Dear Lebron James: Don’t Reboot ‘Friday The 13th,’ Make a Prequel

It’s been a good month for the giants of classic slasher movies. The one that started the so-called Golden Age of slasher films, Halloween, just debuted a reboot to massive box-office numbers ($77 million!). And now comes the news that LeBron James’ production company, SpringHill Entertainment, is in talks with Vertigo Entertainment to reboot the Friday the 13th series.

For those needing a quick Friday the 13th primer: Jason was a young, neglected summer-camp kid who drowned in the lake while the camp-counselor teens busy necking or whatever, so first his mom went and killed a bunch of teens as revenge, and then Jason returned from the lake and went from skinny overlooked boy to hulking beast of a man who slow-stalked his prey to the ends of the Earth …and literally beyond. Jason Voorhees is the rare entity who has been to space and to hell, and in between he’s also fought Freddy Kreuger and rode a slow boat into Manhattan. Last anyone saw Jason was in the Michael Bay/Platinum Dunes-produced Friday the 13th reboot, which starred the likes of Jared Padalecki, Danielle Panabaker, and legendary pop star Willa Ford.

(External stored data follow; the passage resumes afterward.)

Compound & Space group & Functional & Result \\
\hline
Sc5P2 & P-1 & r2SCAN meta-GGA & mean atoms-in-molecules (AIM) basin volume for Sc 16.7 Å^3; mean atoms-in-molecules (AIM) basin volume for P 29.5 Å^3 \\
Na$_{4}$P$_{4}$O$_{8}$N$_{4}$H$_{4}$·2H$_{2}$O & C2/c, #15 & r2SCAN meta-GGA & mean atoms-in-molecules (AIM) basin volume for Na 8.8 Å^3; mean atoms-in-molecules (AIM) basin volume for P 3.1 Å^3; mean atoms-in-molecules (AIM) basin volume for O 18.4 Å^3; mean atoms-in-molecules (AIM) basin volume for N 16.4 Å^3; mean atoms-in-molecules (AIM) basin volume for H 2.4 Å^3 \\
Sc3RhGa3Si2 & P-62m & r2SCAN meta-GGA & mean atoms-in-molecules (AIM) basin volume for Sc 11.3 Å^3; mean atoms-in-molecules (AIM) basin volume for Rh 21.3 Å^3; mean atoms-in-molecules (AIM) basin volume for Ga 16.3 Å^3; mean atoms-in-molecules (AIM) basin volume for Si 23.4 Å^3 \\
Ra2PtH6 & Cmce & r2SCAN meta-GGA & mean atoms-in-molecules (AIM) basin volume for Ra 30.1 Å^3; mean atoms-in-molecules (AIM) basin volume for Pt 24.5 Å^3; mean atoms-in-molecules (AIM) basin volume for H 9.6 Å^3 \\
ScPSe$_{4}$ & P$\bar{1}$, #2 & r2SCAN+rVV10 & mean atoms-in-molecules (AIM) basin volume for Sc 11.2 Å^3; mean atoms-in-molecules (AIM) basin volume for P 14.5 Å^3; mean atoms-in-molecules (AIM) basin volume for Se 31.4 Å^3 \\
carbon & Immm, #71 & r2SCAN+rVV10 & mean atoms-in-molecules (AIM) basin volume for C 9.6 Å^3 \\
ZrNi$_{4}$Sn & F$\bar{4}$3m, #216 & r2SCAN meta-GGA & mean atoms-in-molecules (AIM) basin volume for Zr 13.1 Å^3; mean atoms-in-molecules (AIM) basin volume for Ni 12.5 Å^3; mean atoms-in-molecules (AIM) basin volume for Sn 18.0 Å^3 \\
ZnB₉N & R3̄m & r2SCAN meta-GGA & mean atoms-in-molecules (AIM) basin volume for Zn 10.8 Å^3; mean atoms-in-molecules (AIM) basin volume for B 7.0 Å^3; mean atoms-in-molecules (AIM) basin volume for N 12.0 Å^3 \\
Mn$_{5}$(TeO$_{3}$)$_{4}$Cl$_{2}$ & P2$_{1}$/c, #14 & r2SCAN+U+rVV10 & mean atoms-in-molecules (AIM) basin volume for Mn 10.4 Å^3; mean atoms-in-molecules (AIM) basin volume for Te 20.0 Å^3; mean atoms-in-molecules (AIM) basin volume for Cl 29.4 Å^3; mean atoms-in-molecules (AIM) basin volume for O 13.8 Å^3 \\
Nb$_{5}$W$_{3}$ & P4/mmm, #123 & r2SCAN meta-GGA & mean atoms-in-molecules (AIM) basin volume for Nb 15.6 Å^3; mean atoms-in-molecules (AIM) basin volume for W 19.7 Å^3 \\
AgHgGe$_{2}$O$_{6}$ & C2/c, #15 & r2SCAN meta-GGA & mean atoms-in-molecules (AIM) basin volume for Ag 15.3 Å^3; mean atoms-in-molecules (AIM) basin volume for Hg 19.9 Å^3; mean atoms-in-molecules (AIM) basin volume for Ge 8.1 Å^3; mean atoms-in-molecules (AIM) basin volume for O 14.6 Å^3 \\
HfRhAu$_{2}$ & Pmmn, #59 & r2SCAN meta-GGA & mean atoms-in-molecules (AIM) basin volume for Hf 12.4 Å^3; mean atoms-in-molecules (AIM) basin volume for Rh 17.3 Å^3; mean atoms-in-molecules (AIM) basin volume for Au 18.8 Å^3 \\
MgPd$_{3}$Sn$_{3}$ & R$\bar{3}$, #148 & r2SCAN meta-GGA & mean atoms-in-molecules (AIM) basin volume for Mg 6.2 Å^3; mean atoms-in-molecules (AIM) basin volume for Pd 23.0 Å^3; mean atoms-in-molecules (AIM) basin volume for Sn 23.0 Å^3 \\
Na3Bi(AsO4)(BO3) & P21/m & r2SCAN meta-GGA & mean atoms-in-molecules (AIM) basin volume for Na 9.1 Å^3; mean atoms-in-molecules (AIM) basin volume for Bi 19.1 Å^3; mean atoms-in-molecules (AIM) basin volume for B 1.9 Å^3; mean atoms-in-molecules (AIM) basin volume for As 8.0 Å^3; mean atoms-in-molecules (AIM) basin volume for O 17.7 Å^3 \\
Ba3Hg10In & Immm & r2SCAN meta-GGA & mean atoms-in-molecules (AIM) basin volume for Ba 28.3 Å^3; mean atoms-in-molecules (AIM) basin volume for Hg 29.3 Å^3; mean atoms-in-molecules (AIM) basin volume for In 24.6 Å^3 \\
SrIrGa2 & R-3m & r2SCAN meta-GGA & mean atoms-in-molecules (AIM) basin volume for Sr 20.1 Å^3; mean atoms-in-molecules (AIM) basin volume for Ir 29.9 Å^3; mean atoms-in-molecules (AIM) basin volume for Ga 18.7 Å^3 \\
Th2OsI2 & R-3m & r2SCAN+rVV10 & mean atoms-in-molecules (AIM) basin volume for Th 23.6 Å^3; mean atoms-in-molecules (AIM) basin volume for Os 29.9 Å^3; mean atoms-in-molecules (AIM) basin volume for I 44.6 Å^3 \\
Ag$_{5}$CuCl$_{8}$ & I$\bar{4}$, #82 & r2SCAN+U+rVV10 & mean atoms-in-molecules (AIM) basin volume for Ag 18.8 Å^3; mean atoms-in-molecules (AIM) basin volume for Cu 12.5 Å^3; mean atoms-in-molecules (AIM) basin volume for Cl 25.3 Å^3 \\
NH$_{4}$Be(NH$_{3}$)F$_{3}$·NH$_{3}$ & P2$_{1}$2$_{1}$2$_{1}$, #19 & r2SCAN+rVV10 & mean atoms-in-molecules (AIM) basin volume for Be 1.3 Å^3; mean atoms-in-molecules (AIM) basin volume for N 17.8 Å^3; mean atoms-in-molecules (AIM) basin volume for H 3.1 Å^3; mean atoms-in-molecules (AIM) basin volume for F 16.4 Å^3 \\
Cr$_{3}$Ni$_{12}$Zn & P4/mmm, #123 & r2SCAN meta-GGA & mean atoms-in-molecules (AIM) basin volume for Cr 9.7 Å^3; mean atoms-in-molecules (AIM) basin volume for Ni 11.3 Å^3; mean atoms-in-molecules (AIM) basin volume for Zn 10.4 Å^3 \\
ThZr$_{2}$Sn & Cmcm, #63 & r2SCAN meta-GGA & mean atoms-in-molecules (AIM) basin volume for Th 28.9 Å^3; mean atoms-in-molecules (AIM) basin volume for Zr 21.5 Å^3; mean atoms-in-molecules (AIM) basin volume for Sn 34.5 Å^3 \\
Y$_{2}$Pd$_{3}$Al$_{9}$ & C2/c, #15 & r2SCAN meta-GGA & mean atoms-in-molecules (AIM) basin volume for Y 16.0 Å^3; mean atoms-in-molecules (AIM) basin volume for Pd 31.1 Å^3; mean atoms-in-molecules (AIM) basin volume for Al 12.5 Å^3 \\
barium cerium(IV) phosphate & C2, #5 & r2SCAN meta-GGA & mean atoms-in-molecules (AIM) basin volume for Ba 24.6 Å^3; mean atoms-in-molecules (AIM) basin volume for Ce 15.3 Å^3; mean atoms-in-molecules (AIM) basin volume for P 2.8 Å^3; mean atoms-in-molecules (AIM) basin volume for O 15.6 Å^3 \\
V$_{3}$Co$_{2}$Rh$_{3}$ & Pmmm, #47 & r2SCAN meta-GGA & mean atoms-in-molecules (AIM) basin volume for V 9.8 Å^3; mean atoms-in-molecules (AIM) basin volume for Co 12.2 Å^3; mean atoms-in-molecules (AIM) basin volume for Rh 16.0 Å^3 \\
TiMoZn$_{4}$ & F$\bar{4}$3m, #216 & r2SCAN meta-GGA & mean atoms-in-molecules (AIM) basin volume for Ti 11.2 Å^3; mean atoms-in-molecules (AIM) basin volume for Mo 19.1 Å^3; mean atoms-in-molecules (AIM) basin volume for Zn 13.5 Å^3 \\
Mg$_{8}$Rh$_{2}$Zn & C2/m, #12 & r2SCAN meta-GGA & mean atoms-in-molecules (AIM) basin volume for Mg 7.5 Å^3; mean atoms-in-molecules (AIM) basin volume for Rh 49.4 Å^3; mean atoms-in-molecules (AIM) basin volume for Zn 41.7 Å^3 \\
tungsten(IV) telluride & R3m, #160 & r2SCAN+rVV10 & mean atoms-in-molecules (AIM) basin volume for W 16.8 Å^3; mean atoms-in-molecules (AIM) basin volume for Te 30.5 Å^3 \\
CoRuRh$_{2}$ & P4/mmm, #123 & r2SCAN meta-GGA & mean atoms-in-molecules (AIM) basin volume for Co 10.6 Å^3; mean atoms-in-molecules (AIM) basin volume for Ru 13.3 Å^3; mean atoms-in-molecules (AIM) basin volume for Rh 14.3 Å^3 \\
Y$_{6}$In$_{2}$ON & Fm$\bar{3}$m, #225 & r2SCAN meta-GGA & mean atoms-in-molecules (AIM) basin volume for Y 17.7 Å^3; mean atoms-in-molecules (AIM) basin volume for In 42.4 Å^3; mean atoms-in-molecules (AIM) basin volume for O 13.4 Å^3; mean atoms-in-molecules (AIM) basin volume for N 15.4 Å^3 \\
ordered Sr$_{0.5}$Ca$_{0.5}$NiIn$_{2}$ & Amm2, #38 & r2SCAN meta-GGA & mean atoms-in-molecules (AIM) basin volume for Sr 19.1 Å^3; mean atoms-in-molecules (AIM) basin volume for Ca 15.0 Å^3; mean atoms-in-molecules (AIM) basin volume for Ni 19.0 Å^3; mean atoms-in-molecules (AIM) basin volume for In 26.6 Å^3 \\
RbPbInTe$_{3}$ & Cmcm, #63 & r2SCAN+rVV10 & mean atoms-in-molecules (AIM) basin volume for Rb 30.1 Å^3; mean atoms-in-molecules (AIM) basin volume for Pb 26.7 Å^3; mean atoms-in-molecules (AIM) basin volume for In 23.3 Å^3; mean atoms-in-molecules (AIM) basin volume for Te 48.3 Å^3 \\
LaCuO3 & Pnma & r2SCAN meta-GGA & mean atoms-in-molecules (AIM) basin volume for La 17.1 Å^3; mean atoms-in-molecules (AIM) basin volume for Cu 7.1 Å^3; mean atoms-in-molecules (AIM) basin volume for O 11.1 Å^3 \\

When that Platinum Dunes production of Friday the 13th happened, we were in the middle of a run of straightforward, blunt-instrument reboots, with Rob Zombie’s Halloween in 2007 and the Rooney Mara-starring A Nightmare on Elm Street in 2010. Now there’s talk of rebooting Friday the 13th again, in 2018, when the dominant horror narrative as of this past weekend is “character-focused reboot that’s respectful of the series’ origins.” David Gordon Green’s Halloween set itself apart by doubling down not on the supernatural invincibility of Michael Myers, as so many sequels did before, but on its treasured Final Girl, Laurie Strode. Jamie Lee Curtis is taking some deserved victory laps this week because she really was the center of the new Halloween and its marketing campaign.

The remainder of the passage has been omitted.